Not exactly, I'm pretty sure it refers to one bunch. I'm pretty sure it's like this:
le raisin = 1 bunch of grapes (as in all attached to each other)
les raisins = multiple bunches of grapes
le grain de raisin = 1 grape
les grains de raisin = multiple grapes, not connected to each other (maybe in a bowl or something)
I think the easiest way to wrap your head around that idea is that, in French, raisin is treated as a collective noun (like rice), but in English, a grape is a single berry.
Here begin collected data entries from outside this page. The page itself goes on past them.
Computed values

compound, symmetry, system, functional, remark, result, observed
orthorhombic strontium tin oxide (SrSnO3), "Imma, orthorhombic", "Ru_Sn defect, 1 of 6 replaced", r²SCAN, -, calculated energy gap between occupied and unoccupied states 0.000 eV, -
tetragonal zinc tin antimonide (ZnSnSb2), "I-42d, tetragonal", "Ag_Sn defect, 1 of 8 replaced", r²SCAN, -, calculated energy gap between occupied and unoccupied states 0.000 eV, -
trigonal AlCNSi, "P3m1, trigonal", "vanadium-on-Si substitution, 1 of 18 replaced", M06-SX, -, calculated energy gap between occupied and unoccupied states 1.618 eV; cell spin magnetic moment 1 μB; max. atomic spin moment m_s 1.076 μB, -
trigonal Al2GaPSb2, "P3m1, trigonal", "S_P defect (next to 3 Al and 1 Ga), 1 of 6 replaced", r2SCAN+D3(BJ), -, calculated energy gap between occupied and unoccupied states 0.000 eV, -
orthorhombic BiInTe, "Pnma, orthorhombic", "Sb_Te defect, x_Sb = 12.5%", HSE06, -, calculated energy gap between occupied and unoccupied states 0.000 eV, -
monoclinic PSeY, "Cm, monoclinic", -, r²SCAN, -, calculated energy gap between occupied and unoccupied states 0.000 eV, -
monoclinic ordered Ge0.75Si0.25, "C2/m, monoclinic", -, GFN1-xTB (tight binding), -, calculated energy gap between occupied and unoccupied states 0.129 eV, -
triclinic As3Ga2In4Sb3, "P1, triclinic", "Cd_Ga defect (next to 1 As and 3 Sb), 1 of 6 replaced", SOGGA11, -, calculated energy gap between occupied and unoccupied states 0.000 eV, -
monoclinic ordered SnPtS2.5Se1.5, "Pm, monoclinic", "V_S× defect (site 5 of 5), 24-atom supercell", B3PW91, -, calculated energy gap between occupied and unoccupied states 0.966 eV, -
monoclinic In2NP, "Cm, monoclinic", "O_i× defect, 36-atom supercell", HSE06, -, calculated energy gap between occupied and unoccupied states 0.108 eV, -
triclinic As3GaIn6Sb4, "P1, triclinic", "Te_As defect (next to 1 Ga and 3 In), 1 of 6 replaced", LDA, -, calculated energy gap between occupied and unoccupied states 0.000 eV, -
rhombohedral Mg3Se7Zn4, "R3m, rhombohedral", "V_Zn× defect (site 4 of 4), 42-atom supercell", HSE06, -, calculated energy gap between occupied and unoccupied states 0.000 eV, -
AsNi5Te2, -, 2D sheet, r2SCAN+rVV10+SOC, -, calculated energy gap between occupied and unoccupied states 0.000 eV, -
cubic Cu4InLa, "F-43m, cubic", "V_Cu× defect, 24-atom supercell", HSE06, -, calculated energy gap between occupied and unoccupied states 0.000 eV, -
trigonal BaCuIO6, "P312, trigonal", "S_O defect, x_S = 4.17%", DD-r2SCANH, -, calculated energy gap between occupied and unoccupied states 2.035 eV; cell spin magnetic moment 6 μB; max. atomic spin moment m_s 1.112 μB, -
monoclinic Cd2HgSe3, "Cm, monoclinic", -, LDA, -, calculated energy gap between occupied and unoccupied states 0.000 eV, -
rhombohedral ordered In0.25Ga0.75Sb, "R3m, rhombohedral", "V_Sb× defect (site 5 of 8), 48-atom supercell", r²SCAN, -, calculated energy gap between occupied and unoccupied states 0.000 eV, -
rhombohedral diarsenic tritelluride, -, "In_Te defect (3-fold site), 1 of 21 replaced", HSE06+D3(BJ), -, calculated energy gap between occupied and unoccupied states 0.000 eV; calculated largest E_g near the Fermi energy 0.377 eV, "undoped As2Te3 (amorphous): optical gap = 0.82 eV (298 K, Tauc extrapolation, quadratic law, optical absorption)"
KNaRu2O6, C2/c, "Sr substituting for K, 1 in 4", HSE06, not the ground state, calculated energy gap between occupied and unoccupied states 1.154 eV; max. atomic spin moment m_s 0.510 μB, -
GeSb4Se4, P-3m1, -, rev-vdW-DF2, -, calculated energy gap between occupied and unoccupied states 0.000 eV, -
Ga7P2As3Sb2, R3m, -, BEEF-vdW, -, calculated energy gap between occupied and unoccupied states 0.000 eV, -
monoclinic Ge5Si4Sn3, "Cm, monoclinic", "V_Si× defect (next to 3 Ge and 1 Si), 36-atom supercell", HSE06, -, calculated energy gap between occupied and unoccupied states 0.000 eV, -
monoclinic H3Li2N2Na, "Pm, monoclinic", "C_N defect (4-fold site), 1 of 8 replaced", TASK, -, calculated energy gap between occupied and unoccupied states 1.542 eV, -
trigonal As8Ga9N, "P31m, trigonal", -, r2SCAN+D4, -, calculated energy gap between occupied and unoccupied states 0.029 eV, -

If you wanted to talk about a single grain of rice in English, you'd have to call it that : a grain of rice, not a rice.
So, in French, you have :
- Du raisin : grapes, in the general sense (unspecified quantity and presentation)
- Une grappe de raisin : a bunch/cluster or grapes
- Un grain/une baie de raisin : a single grape berry
- Le raisin : the grapes (general term, could be all the grapes in the universe, defines the concept of grapes, not one berry, as in "I like grapes", not as in "I eat one grape")
- Raisin sec : raisin, unintuitively, this one is not a collective noun, so if we say un raisin sec, it really represents a single raisin.